Beautiful human being
Made me curious – what is the difference between “empathic” and “empathetic” … warrants further scrutiny, I think.
This was very difficult for me. I think because the person I chose is very private and has a lot of pain in her life that she doesn’t reveal too often. I am encouraged by this challenge and will practicee this again and again experimenting with other people and to see what arises. I can feel an inward emotional stir forthcoming.
A new take on a lovingkindness meditation of sorts. Thank you.
I identify a lot with the comments from both Amanda and Lorna. And I, too, found this a difficult practice. But I will return to it, as I think it is a very different and fresh approach! I have enjoyed the Summit very, very much, but I must say that I look forward most to the daily practices guided by Rick Hanson! I’m going to buy the series mainly so that I can keep watching them over and over! Thank you Rick, and everyone for this opportunity to learn and to learn in the context of a like minded community.
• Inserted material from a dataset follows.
First-principles data

When Pt5AgCu3Al3 [P2/m] is calculated with EAM (force field) (remark: doubtful: it relaxed to a cell whose proportions differ from the given one's by over 8%), the volume per atom is 14.2 Å^3/atom. We ran PBEsol on NbTa2C3 [P-62m, hexagonal] (at 10 GPa) and found that its volume per atom is 11.0 Å^3/atom. When Ta4Ru2N3 [C2/m, monoclinic] is calculated with MACE-MPA-0 (machine-learned potential), the volume per atom is 12.7 Å^3/atom. We ran PBEsol on Hf3TiB4 [Cmmm] (at 9 GPa) and found that its volume per atom is 12.6 Å^3/atom. When MnZnO2 [P3m1] (+1.5% biaxial strain in the (0001) plane) is calculated with PBEsol, the volume per atom is 12.6 Å^3/atom. We ran MACE-MPA-0+D3(BJ) (machine-learned potential) on CdZnSe2 [R3m, rhombohedral] and found that its volume per atom is 25.7 Å^3/atom. When TiCoPtAl [P4mm, tetragonal] is calculated with PBEsol, the volume per atom is 13.5 Å^3/atom. We ran r2SCAN+rVV10 on In2B3N3As2 [R3m, rhombohedral] (at 3 GPa) and found that its volume per atom is 12.5 Å^3/atom. In experiments on unstrained SiSe2 (Ibam), the volume is 28.25 Å³/atom (diffraction). When SiSe2 [Ibam, orthorhombic] (+0.75% biaxial strain in the (100) plane) is calculated with LDA, the volume per atom is 26.6 Å^3/atom. When TiPt3S6Se2 [P3m1] (+2.4% biaxial strain in the (0001) plane) is calculated with PBE+D3(BJ), the volume per atom is 18.8 Å^3/atom. We ran PBE+D3(BJ) on In8Se3S [P3m1, trigonal] and found that its volume per atom is 26.1 Å^3/atom. When RuCo3Si8 [Cmmm, orthorhombic] (at 2.5 GPa) is calculated with PBEsol, the volume per atom is 13.0 Å^3/atom.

Thank you Rick for this experience. I had been thinking before the last two comments “I wish I hadn’t chosen such a difficult situation” I will give it more thought. I do get angry but I don’t dwell in it when I believe that companies pay bonuses to keep costs down which means lower pay for employees, and apartment managers get bonuses if no apartments are vacant so the tenants pay with unfinished work and rushed or no cleaning. So I did try empathy and remembered body language as avoidance, rounded shoulders, rushed. I did put myself in her place and could imagine I might be tempted by greed to get a bonus, but knowing myself I would have worked long hours to make it happen. It’s much easier for myself to have empathy for family, friends, people closer to my social status, etc. But I will do practice to see where it takes me Thank you for the challenge.
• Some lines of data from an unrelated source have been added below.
Calculated properties

The (11-20) surface of MgNiO2 (R-3m) (7.5 Å film) was studied in LDA (remark: doubtful: it includes the strain energy of another functional's geometry), where its surface energy σ equals 2.29 J/m².
Within HSE06@PBE, Li$_3$Al$_2$GaO$_6$ (C2/m) is found to have a calculated largest energy gap near the Fermi level of 7.160 eV and a calculated HOMO-LUMO gap of 7.160 eV.
FeNiB (Ima2) was studied in PBEsol, where its density of electronic states g(E) within roughly 0.2 eV on either side of the Fermi level equals 0.783 states/eV per atom, its spin polarisation of the electronic states near the Fermi level equals -33.99 % and its highest spin moment of any atom equals 1.762 Bohr magnetons.
CdHgS$_2$(11$\bar{2}$0) surface (P3m1) (6.2 Å thin film) was studied in PBEsol, where its surface energy σ equals 0.32 J/m².
Within PBE, PtAs$_2$ (P$\bar{3}$m1) is found to have an average volume per atom of 19.0 Å^3/atom. In experiments on PtAs2 (Pa-3), the volume is 17.70 Å³/atom (diffraction).
A neutral native oxygen interstitial in Ge$_3$SiO$_8$ (C2) (24-atom supercell, referenced to the pure elements) was studied in MACE-MPA-0 (machine-learned potential), where its formation energy E$_f$ equals 1.58 eV.
NaLi$_3$C$_4$ (Pmm2) was studied in PBE, where its lattice parameter along the a axis equals 3.813 Å, its lattice parameter b equals 4.979 Å and its c equals 5.683 Å.
SnSi$_2$Ge (P3m1) was studied in PBEsol, where its average volume per atom equals 24.1 Å^3/atom.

DFT results

When VNiAl [Cmcm] is calculated with r²SCAN, the largest local moment is 0.89 μ_B, the magnetic polarization J is 0.00 T, the abs(P(EF)) is 0.00 % and the FM stabilisation energy against the most favourable competing order is -15 meV per magnetic atom.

Wonderful and inspiring. Thank you, Rick.
How touching and lovely this is! My surprise was looking into a family member who has chosen a religion, a life path, and political beliefs the antithesis of my own. It has been bewildering, painful, and having personalized [everything and everyone’s lives] these opposite choices as unloving and insulting to me, imagine my surprise to see his seeing himself as a knight fighting for truth and justice as much as I see myself that way, seeing that he feels aggrieved and unseen–the opposite of my perceptions before this exercise–and seeing that he is trying to be good and do good deeds through a different path than mine. My daughter tells me almost every day, “It’s not about you.” to laugh together about my personalization together. Your beautiful exercise/meditation gave a whole new opening for respecting difference rather than barely tolerating it. Thank you!
Due to your gentle guidance on how to deal with a friends and/or strangers, (who may become acquaintances because one is able to empathize with them) one finds amazing and profound similarities.. Caring about someone, even for a short time, opens one’s heart and mind and expands one’s universe.
What for me is so important is that there is nothing authoritarian in your wise and wonderful presentation.
Thank you so much.
This talk is one of the gems I’ve been able to collect. Now my challenge is to absorb and incorporate the practice. Thanks.